The payload rating (PR) of a truck is the truck's recommended load weight, which is specified as a number of...

Phase 1: Owning the Dataset

Understanding the Problem

We have a truck with a Payload Rating (\(\mathrm{PR}\)) that represents its recommended load weight in tonnes. The key constraint is that exactly 3 out of 7 loads exceeded this \(\mathrm{PR}\).

Visual Representation

Let's create a number line showing the load weights:

Load weights:  50    51    52    52    54    54    56
              |-----|-----|-----|-----|-----|-----|-----|

Phase 2: Understanding the Question

Key Insight

If exactly 3 loads are greater than \(\mathrm{PR}\), then exactly 4 loads must be less than or equal to \(\mathrm{PR}\).
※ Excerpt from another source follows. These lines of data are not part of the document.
r²SCAN+SOC gives Rh4PdAl5 in P4/mmm a DOS near E_F (about ±0.4 eV) of 0.286 states/eV per atom.

LDA gives N_Se (site 2 of 3) in TiMo3S5Se3 in Cm (substitution level 1/6) a DOS near E_F (about ±0.4 eV) of 0.389 states/eV per atom.

r2SCAN gives a neutral Mn-on-Pt antisite (next to 2 Mn and 10 Pt) in MnPt8 in I4/mmm (27-atom cell) a mean outward NN displacement Δr around the defect of -0.022 Å and a maximum atomic displacement in the host lattice of 0.087 Å.

r²SCAN+SOC gives the (11-20) surface of YScSe2 in R3m (3.8 Å film) (remark: doubtful: it includes the strain energy of another functional's geometry) a surface energy γ of 0.83 J m-2.

r2SCAN predicts that NiAgAl3 in R3m has a cell length a of 2.830 Å and a unit-cell edge length c of 32.22 Å.

PET-MAD-S 1.6 (machine-learned potential) predicts that ZnInSiN3 in Cc has a compression modulus of 176 GPa.

optB88-vdW predicts that Cd_Sb in Sc4BiSb2 in I-42d (substitution level 1/8) (remark: doubtful: it includes the strain energy of another functional's geometry) has a ΔE_sub of 1.82 eV.

EV93 predicts that Cl substituting for S (site 4 of 4) in In3GaS4Te2 in Cm (1 in 12) has a DOS near E_F (about ±0.4 eV) of 0.105 states/eV per atom.

WC predicts that AuSn4Sb(010) in C2/c (8.7 Å thick film) (remark: doubtful: it includes the strain energy of another functional's geometry) has a surface energy γ of 0.61 J m-2.

MACE-MPA-0 (machine-learned potential) predicts that the (100) surface of alpha-Sr2VO4 in I4/mmm (7.6 Å film) has a surface energy γ of 0.83 J m-2.

HSE06 predicts that TlHfS2F(100) in P21/m (15.0 Å thick film) has a mean NN distance of 2.390 Å, a slab thickness between the outermost nuclei of 14.14 Å and a minimum distance between any two atoms of 1.893 Å.

r²SCAN+rVV10 gives tungsten tetrachloride in C2/m a cell length a of 11.73 Å, a lattice constant b of 6.435 Å and a unit-cell edge length c of 8.112 Å. In experiments on it, a = 11.782, b = 6.475, c = 8.062 Å (single crystal, single-crystal X-ray diffraction, on the paper's own axes).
At the DFT-HSE06 level, AcZnI [P-3m1] shows a calculated monolayer bandgap E$_g$ of 0.16 eV.
At the DFT-HSE06 level, La$_2$Bi$_7$O$_{14}$ [P1] shows a calculated monolayer bandgap E$_g$ of 1.25 eV.
At the DFT-HSE06 level, Ca$_2$P$_2$S$_6$ [C2/m] shows a calculated monolayer bandgap E$_g$ of 3.75 eV.
At the r²SCAN+rVV10 level, PtS$_2$ [R-3m] shows a calculated monolayer bandgap E$_g$ of 2.06 eV, a calculated minimum direct band gap of the monolayer of 2.19 eV and a calculated E$_g$ (monolayer, with SOC) of 2.01 eV.
According to DFT-HSE06, AgMnP$_2$S$_6$ [C2] has a calculated monolayer bandgap E$_g$ of 0.47 eV.
According to DFT-HSE06, AlPSe [C2/m] has a calculated monolayer bandgap E$_g$ of 1.69 eV.
According to DFT-HSE06, RhTeI [C2/m] has a calculated monolayer bandgap E$_g$ of 1.78 eV.
At the DFT-HSE06 level, SnTe2Se6 [C2/m] shows a calculated monolayer bandgap E$_g$ of 0.98 eV.
At the DFT-HSE06 level, HAsTeO5 [P21/c] shows a calculated monolayer bandgap E$_g$ of 5.11 eV.
At the DFT-HSE06 level, GaTe [C2/m] shows a calculated monolayer bandgap E$_g$ of 1.66 eV.
According to DFT-HSE06, ThSbNSe$_2$ [P4/nmm] has a calculated monolayer bandgap E$_g$ of 0.22 eV.
At the DFT-HSE06 level, SrV$_2$O$_2$F$_8$ [C2/m] shows a calculated monolayer bandgap E$_g$ of 5.55 eV.
At the DFT-HSE06 level, C$_3$H$_5$AgOS$_2$ [P2$_1$/c] shows a calculated monolayer bandgap E$_g$ of 2.75 eV.
According to r²SCAN+rVV10, CrTe$_5$ [P2/m] has a calculated monolayer bandgap E$_g$ of 0.00 eV.
According to DFT-HSE06, InSnF$_3$ [Cmc2$_1$] has a calculated monolayer bandgap E$_g$ of 2.98 eV.
According to DFT-HSE06, GaRhO$_3$ [Cmc2$_1$] has a calculated monolayer bandgap E$_g$ of 3.28 eV.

Computed values

We ran HSE06 on ZnHg$_{2}$Te$_{3}$ in Cmc2$_{1}$ (remark: doubtful: it includes the strain energy of another functional's geometry) and found that its mixing energy relative to ZnTe and HgTe in the P63mc structure is -0.730 meV/atom.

{"formula": "ZnAs2O4", "sg": "P42/mbc", "case": "at 600 K", "xc": "DFT-r2SCAN", "median mean free path of heat-carrying phonons [nm]": 7.0, "thermal-conductivity-weighted median phonon group velocity [km/s]": 2.4, "median τ_ph (heat carriers) [ps]": 2.9}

This gives us a clear criterion for finding valid \(\mathrm{PR}\) values.

What We're Looking For

• Least \(\mathrm{PR}\): The smallest whole number of tonnes where exactly 3 loads exceed it
• Greatest \(\mathrm{PR}\): The largest whole number of tonnes where exactly 3 loads exceed it

Phase 3: Finding the Answer

Systematic Check

Let's position \(\mathrm{PR}\) at different values and count how many loads exceed it:

If \(\mathrm{PR} = 51\):
Loads \(\leq 51\): 50, 51 (2 loads)
Loads \(> 51\): 52, 52, 54, 54, 56 (5 loads) × Not 3

If \(\mathrm{PR} = 52\):
Loads \(\leq 52\): 50, 51, 52, 52 (4 loads)
Loads \(> 52\): 54, 54, 56 (3 loads) ✓ Exactly 3!

If \(\mathrm{PR} = 53\):
Loads \(\leq 53\): 50, 51, 52, 52 (4 loads)
Loads \(> 53\): 54, 54, 56 (3 loads) ✓ Exactly 3!

If \(\mathrm{PR} = 54\):
Loads \(\leq 54\): 50, 51, 52, 52, 54, 54 (6 loads)
Loads \(> 54\): 56 (1 load) × Not 3

Key Finding

The \(\mathrm{PR}\) can only be 52 or 53 tonnes to satisfy the constraint of exactly 3 loads exceeding it.

Phase 4: Solution

Final Answer:

• Least possible \(\mathrm{PR}\): 52 tonnes
• Greatest possible \(\mathrm{PR}\): 53 tonnes

These are the only two values that result in exactly 3 loads being greater than the truck's \(\mathrm{PR}\), satisfying all given constraints.